── Extracted text ──

• Find the Sum of the First Two Elements in a List in Java 8

    Problem:
    Using Java 8 Streams, how do you find the sum of the first two numbers in a list?

    ✅ Example:

    import java.util.Arrays;
import java.util.List;

public class SumOfFirstTwoNumbers {

    public static void main(String[] args) {
        List<Integer> numbers = Arrays.asList(87, 45, 35, 74, 325);

        int sumOfTwoNumbers = numbers.stream()
                .limit(2)  // Take first two elements
                .mapToInt(Integer::intValue)  // Convert to int stream
                .sum();  // Calculate the sum

        System.out.println("Sum of first two numbers = " + sumOfTwoNumbers);
    }
}

    ✅ Output:

    Sum of first two numbers = 132

    ✅ Explanation:

    1. The list of numbers: [87, 45, 35, 74, 325]
    2. .stream() creates a stream of elements from the list.

───

■ What needs to be done ■
Using the text on summing the first two numbers of a list in Java 8, answer the following:
(a) What is the name of the public class?
(b) Which value is passed to ".limit" in the code?
(c) According to the explanation, what does ".stream()" create?

── Dataset excerpts ──

Crystal record: ZrTiRuN3 (P312)

ZrTiRuN3 was derived from ZrTiMoN3 (P312; itself made from MoN by substitution) by replacing Mo by Ru.

How was it computed?
Structure relaxed by r2SCAN in a DFT program. Relaxed separately: the hybrid HSE06 and PBEsol.

Computing times, on virtual CPUs of a shared AMD EPYC server
Method | k-points | One run
r2SCAN | 8×8×6 | 66 s on 1 CPU
PBEsol | 8×8×6 | 46 s on 1 CPU
HSE06 | 8×8×6 | 86 s on 8 CPUs
HISS | 8×8×6 | 2 min on 8 CPUs
One run is the wall time to compute the 12-atom cell from scratch, at fixed geometry with those k-points, plus any analysis of its bands, orbitals and charges, which differs between methods.

HSE06 tends to make a metal's bands too wide and its moments too large, so a GGA is often nearer to measurement. The density of states is a broadened average over interpolated bands, and can be 20% or more from the value at the Fermi level itself.

Where are the atoms?
data_ZrTiRuN3
_symmetry_space_group_name_H-M 'P312'
_symmetry_Int_Tables_number 149
_cell_length_a 5.158
_cell_length_b 5.158
_cell_length_c 5.486
_cell_angle_alpha 90
_cell_angle_beta 90
_cell_angle_gamma 120
loop_
_atom_site_label
_atom_site_fract_x
_atom_site_fract_y
_atom_site_fract_z
N1 0.0006 0.3413 0.2647
Ti1 0.3333 0.6667 0.5
Ti2 0.6667 0.3333 0.5
Zr1 0 0 0
Zr2 0.6667 0.3333 0
Ru1 0 0 0.5
Ru2 0.3333 0.6667 0

What does the calculation predict?
Property | Method and value
Formation energy (eV/atom) | r2SCAN gives −1.080, HSE06 gives −1.020, PBEsol gives −1.067
Volume per atom (Å³) | r2SCAN gives 10.53, HSE06 gives 10.40, PBEsol gives 10.28
Bulk modulus (GPa) | PBEsol gives 289
Density of states within 0.4 eV of E_F (states/eV per atom) | r2SCAN gives 0.49, HSE06 gives 0.32, PBEsol gives 0.49
Shear modulus (GPa) | PBEsol gives 135
Debye temperature from elasticity (K) | PBEsol gives 646

It has no band gap in r2SCAN, and the states at the Fermi level are mainly Ti d, Ru d and Zr d. It has none in HSE06 or HISS either.

What is known of its stability?
At 0 K, r2SCAN finds no imaginary vibration in a supercell of 96 atoms.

───

■ Exercise result ■
(a) SumOfFirstTwoNumbers
(b) 2
(c) A stream of elements from the list